1. Demand for services is stronger than ever. Supply delays are widespread. Building product prices are rising. Please name the concrete steps you take to keep customers satisfied as timelines and prices are fluctuating?

1. Setting goals to order as much as possible before we start the projects.

2. Checking with suppliers during the design and planning process to see if there are going to be time constraints on the products that will be needed for construction.

3. We’ve adjusted our budgeting and bidding so that we can continue to complete our projects at the promised price.

4. We let homeowners know they will have to make decisions during their planning process in order to keep their projects on track. We also honestly let them know they could lose their construction slot if they are not ready with decisions during the design process and need extra time, but that we will work with them to determine when their project could start.

5. Our clients always know what is happening with their project through our online project management portal, which they have 24/7 access to and contains all the details of their project, including finances and schedules. They receive daily updates, and communication happens there with everyone on our team, from design to management to construction staff, all in one place for easy tracking and to ensure everyone is on the same page at all times.

2. A good remodeling or home improvement firm knows the limits of its capabilities to take on additional work. What do/would you communicate to clients when you cannot handle their job and must decline their inquiry?

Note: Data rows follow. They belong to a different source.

Calculated properties

ordered Hf0.5Ti0.5Sn2 (I422, tetragonal) by optPBE-vdW -> density of states within about 0.4 eV of the Fermi level 0.717 states/eV per atom
AlNb2C (Cm, monoclinic) by r²SCAN+SOC -> density of states within about 0.4 eV of the Fermi level 0.333 states/eV per atom
MgLaY (I4mm) by optB86b-vdW -> density of states within about 0.4 eV of the Fermi level 1.251 states/eV per atom
In4Cd3ZnMg4 (P-43m, cubic) by PBEsol -> density of states within about 0.4 eV of the Fermi level 0.362 states/eV per atom
Sn4GaZnCo6 (P6/mmm, hexagonal), using the Co6ZnGaGe4 cell parameters by GAM -> density of states within about 0.4 eV of the Fermi level 0.908 states/eV per atom, spin polarisation near the Fermi level -45.26 %, largest spin moment on one atom 0.773 μB
BiSn6Au3Sb2 (C2/m, monoclinic), under uniaxial strain of +0.75% in the [001] direction by optB86b-vdW -> density of states within about 0.4 eV of the Fermi level 0.477 states/eV per atom
NbTa2Mg3N6 (C2/m, monoclinic) by TM -> density of states within about 0.4 eV of the Fermi level 0.311 states/eV per atom
PtNb2Ta2 (Cm, monoclinic) by OFR2 -> density of states within about 0.4 eV of the Fermi level 0.799 states/eV per atom
Sn2Zn4Cd5Mg (I4/mmm, tetragonal) by PBEsol -> density of states within about 0.4 eV of the Fermi level 0.339 states/eV per atom, highest zone-centre vibration of the computed cell 212.7 cm⁻¹
RhSi2 (Fm-3m, cubic) by MS-B86bl -> density of states within about 0.4 eV of the Fermi level 0.323 states/eV per atom
NiIrMo2 (Pmmm, orthorhombic) by r²SCAN+rVV10 -> density of states within about 0.4 eV of the Fermi level 0.718 states/eV per atom
Ni10AuAg (C2/m, monoclinic) by PBEsol -> density of states within about 0.4 eV of the Fermi level 1.514 states/eV per atom, spin polarisation near the Fermi level -60.19 %, shear modulus (Hill average) 83.36 GPa, Young's modulus (Hill average) 220.7 GPa, highest zone-centre vibration of the computed cell 290.7 cm⁻¹, largest spin moment on one atom 0.592 μB
Ni6In5Sn (R32), +0.75% shear strain between [0001] and [1-100] by r2SCAN -> density of states within about 0.4 eV of the Fermi level 0.508 states/eV per atom, energy relative to the unstrained cell 0.146 meV/atom, shear stress 0.357 GPa
AlTi3CN (P-3m1, trigonal) by r2SCAN -> density of states within about 0.4 eV of the Fermi level 0.397 states/eV per atom
Cu3NiAl8 (Pm-3m) by r²SCAN+rVV10 (remark: doubtful) -> density of states within about 0.4 eV of the Fermi level 0.269 states/eV per atom
FePt3 (P4/mmm) by PBEsol -> density of states within about 0.4 eV of the Fermi level 0.928 states/eV per atom, largest spin moment on one atom 3.296 μB [measured: FePt3 (Cu3Au type, Pm-3m): ordered moment 3.3 μB (for Fe, 0 K, saturation moment)]
Sn2Ag (I4/mcm, tetragonal) by HSE06 -> density of states within about 0.4 eV of the Fermi level 0.381 states/eV per atom
Ga3PtLa (Fmm2, orthorhombic) by PBEsol -> density of states within about 0.4 eV of the Fermi level 0.453 states/eV per atom
BaMg2Cu2 (Fmmm) by MS0 -> density of states within about 0.4 eV of the Fermi level 0.542 states/eV per atom
SnW3Se4Te4 (Pmm2, orthorhombic) by HSE06 -> density of states within about 0.4 eV of the Fermi level 0.192 states/eV per atom
IrPtZr2Si2 (Pmn2_1, orthorhombic) by M11-L -> density of states within about 0.4 eV of the Fermi level 0.475 states/eV per atom
CoWVTi (Imm2, orthorhombic) by r²SCAN+rVV10 -> density of states within about 0.4 eV of the Fermi level 0.655 states/eV per atom
Hf3Ru2Ga (P4/mmm) by WC -> density of states within about 0.4 eV of the Fermi level 0.635 states/eV per atom
Sn2Pb3Si3 (Amm2) by PBEsol -> density of states within about 0.4 eV of the Fermi level 0.237 states/eV per atom, highest zone-centre vibration of the computed cell 365.3 cm⁻¹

We have honest conversations with homeowners at initial inquiry about their timeline, when we will be able to start the design process with them, and when we expect to have open construction slots – as well as how long our detailed design and planning process takes (at a minimum) to complete.
We also ask the question of timeline goals in initial communication before proceeding to be sure we can deliver what their needs are.

If, during initial conversation/communication, a homeowner states a timeline that we cannot accommodate, we let them know we will not be able to meet those needs, send them other possible resources who may be able to accommodate a quicker timeline, and offer to set up a conversation with them (or further conversation with them) should they have flexibility in their timeline and are willing and able to look at a later start.

3. During busy times like these, operational adjustments are needed in order to take on more work, often with the same level of staffing. What steps have you taken to ensure a quality experience despite the added workloads for your team?

1. We’re investing in regular training of our field leadership so they are able to use hourly or job in labor to accommodate the demand and still keep quality high.

2. We have employed a modified Scrum system to make sure that every carpenter understands the details and the givens of every job.

3. All the details of every job are available in our online portal to every one of our staff carpenters so that they are aware of all details of the project at all times.

4. We prioritize the daily updates from lead carpenters to homeowners to eliminate the possibility of surprises, even if workload causes schedule conflicts.

5. We’ve created and implemented a construction slots calendar and do not start new jobs until present jobs are finished. This ensures that staff are not stretched too thin.